Friday, April 17, 2009

Beach

Neither Out Far nor In Deep
Robert Frost

The people along the sand
All turn and look one way.
They turn their back on the land.
They look at the sea all day.

As long as it takes to pass
A ship keeps raising its hull;
The wetter ground like glass
Reflects a standing gull

The land may vary more;
But wherever the truth may be--
The water comes ashore,
And the people look at the sea.

They cannot look out far.
They cannot look in deep.
But when was that ever a bar
To any watch they keep?


It is interesting in this poem how Frost describes the people on the beach.

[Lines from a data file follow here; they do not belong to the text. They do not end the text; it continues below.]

Simulation summary

Task: estimate the PET-OMAD-S (machine-learned potential) result for LiTaOsSn [F-43m].
Answer: wavenumber of the lowest-lying optical phonon at the Brillouin zone centre (negative if imaginary) 141.1 1/cm

Task: estimate the MACE-MPA-0 (machine-learned potential) result for BiAsO4 [I4_1/amd].
Answer: wavenumber of the lowest-lying optical phonon at the Brillouin zone centre (negative if imaginary) 68.66 1/cm

Task: estimate the M05 result for C3S8 [P-1].
Answer: calculated bandgap 3.03 eV

Task: estimate the optB88-vdW result for SrCoSn2Ge [I4mm].
Answer: calculated bandgap 0.00 eV

Q: What does rVV10 give for NbW3Se7Te [P3m1]?
A: The formation enthalpy is -0.46 eV/atom.

Task: estimate the PBE0@PBE result for SnSi7 [P-4m2].
Answer: calculated minimum direct energy gap 1.447 eV

Q: What does DFT-LDA give for Cs3RbS2 [P-4m2]?
A: The wavenumber of the lowest-lying optical phonon at the Brillouin zone centre (negative if imaginary) is 39.02 1/cm.

Task: estimate the DFT-LDA result for Sc3Ga2Al3P8 [Cmm2] (ε_biax = +1.6% in the (001) plane, all other strains zero).
Answer: calculated bandgap 0.76 eV

Q: What does MACE-MPA-0 (machine-learned potential) give for Zn5CdSiO8 [Immm]?
A: The formation enthalpy is -1.65 eV/atom.

Task: estimate the HSE result for Mg5HgS4Se2 [P3m1] (-4.5% biaxial strain in the (11-20) plane, other dimensions held).
Answer: calculated minimum direct energy gap 2.406 eV, median optical transition energy 7.829 eV, energy difference ΔE with respect to the unstrained lattice 40.65 meV atom⁻¹ and avg. in-plane stress (+ = tension) -6.338 GPa

Task: estimate the GGA-PBEsol result for Li2CsAsI6 [R-3].
Answer: elastic-constant Debye temperature TD 116.6 K

Q: What does MACE-MPA-0 (machine-learned potential) give for Au5SnAs2 [Immm] (remark: doubtful: it relaxed to a cell whose proportions differ from the given one's by over 8%)?
A: The wavenumber of the lowest-lying optical phonon at the Brillouin zone centre (negative if imaginary) is 21.32 1/cm.

Task: estimate the QSGW result for CdTiSi2O7 [C2].
Answer: E_onset (α = 10 μm⁻¹) 6.635 eV, reflectance (589 nm) 7.728 %, refractive index at a wavelength of 589 nm 1.770, extinction coefficient k at 589 nm 0.000, refractive index at a wavelength of 193 nm 2.281 and extinction coefficient k at 193 nm 0.013

Q: What does MVS give for NbS3-I [P-1] (sheared by +4.5% between the [100] and [010] axes)?
A: The calculated minimum direct energy gap is 0.828 eV.
As measured, unstrained NbS3 (type II, P21/m) has a band gap of 0.38 eV (Peierls (CDW) gap 2Δ, below the Peierls transition, resistivity).

Q: What does BLYP give for ScAgSn2Se4 [P-1] (P-1 configuration) (remark: doubtful: it includes the strain energy of another functional's geometry)?
A: The formation enthalpy is -0.75 eV/atom.

Q: What does MACE-MPA-0 (machine-learned potential) give for V2Fe3Pt3 [Pmmm] (remark: without LO-TO splitting)?
A: The maximum zone-center phonon frequency (no LO-TO splitting) is 221 1/cm.

Task: estimate the BEEF-vdW result for Sb2Ga2PAs3 [F-43m].
Answer: formation enthalpy 0.13 eV/atom

Task: estimate the SevenNet-0 (machine-learned potential) result for Co5CuIn6 [Cmmm].
Answer: formation enthalpy 0.14 eV/atom

Q: What does PET-OMat-S (machine-learned potential) give for NbAu [P4/mmm] (remark: without LO-TO splitting)?
A: The maximum zone-center phonon frequency (no LO-TO splitting) is 176 1/cm.

Task: estimate the DFT-LDA result for C6N4 [Pm-3m] (remark: doubtful: it includes the strain energy of another functional's geometry).
Answer: formation enthalpy 0.06 eV/atom

Task: estimate the PBE0 result for Pb4H8N2S2 [C2/c].
Answer: calculated bandgap 2.81 eV

Q: What does GGA-PBEsol give for CeSi [Pnma] (+1.6% uniaxial deformation along [010], cell otherwise fixed)?
A: The density of states within about 0.2 eV of the Fermi energy is 3.309 states/eV per atom, the near-EF spin polarization is 49.43 %, the max. atomic spin moment ms is 0.472 Bohr magnetons, the energy difference ΔE with respect to the unstrained lattice is 2.242 meV atom⁻¹ and the uniaxial tensile stress (negative in compression) is 1.990 GPa.

Task: estimate the WC result for MgCr5Te8 [F-43m] (remark: doubtful: it includes the strain energy of another functional's geometry).
Answer: formation enthalpy -0.19 eV/atom

Q: What does vdW-DF3-opt2 give for Sn3SeTe2 [P-3m1] (+1% strain applied along the [0001] axis)?
A: The energy difference ΔE with respect to the unstrained lattice is 0.403 meV atom⁻¹ and the uniaxial tensile stress (negative in compression) is 0.445 GPa.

He points out that while everything “important” going on happens on land, people somehow can’t stop staring at the ocean. It’s a big, limitless void. Whether we’re supposed to be attending fastidiously to the cares of the world or standing in static contemplation gazing into the blue horizon, there is something about the water that pulls each of us to its edge and asks.

Frost points out that the people standing here staring do not look out far into the future or into the heavens. They do not look deep within themselves, deep within our society. They just sit and watch, unutterable hope, anguish, joy, sorrow, and concern churning within each one, never to find the “local habitation and a name” Shakespeare wrote about. Without words, our “unutterables” remain such, and so we just keep standing on the beach looking out.

There is nothing about our human experience that requires this. There is no job that demands looking out far or in deep. We will never face a task that cannot be done on the surface level. And the longings within us can stay there. Certainly they will manifest themselves in part in the events and choices that compose our lives, but the ache that alternately blesses and tortures writhes unceasingly in a realm over which words exercise no authority.

And yet we are still drawn to believe that “out far” and “in deep” are somehow important. I’m one who can’t seem to tear myself away from the pull of the watery nothingness/everythingness to embrace the world. Frost explains it so well here – to face one it seems we must turn our back on the other.

“For you created us for yourself, and our hearts are restless until they find their rest in you.” – St. Augustine.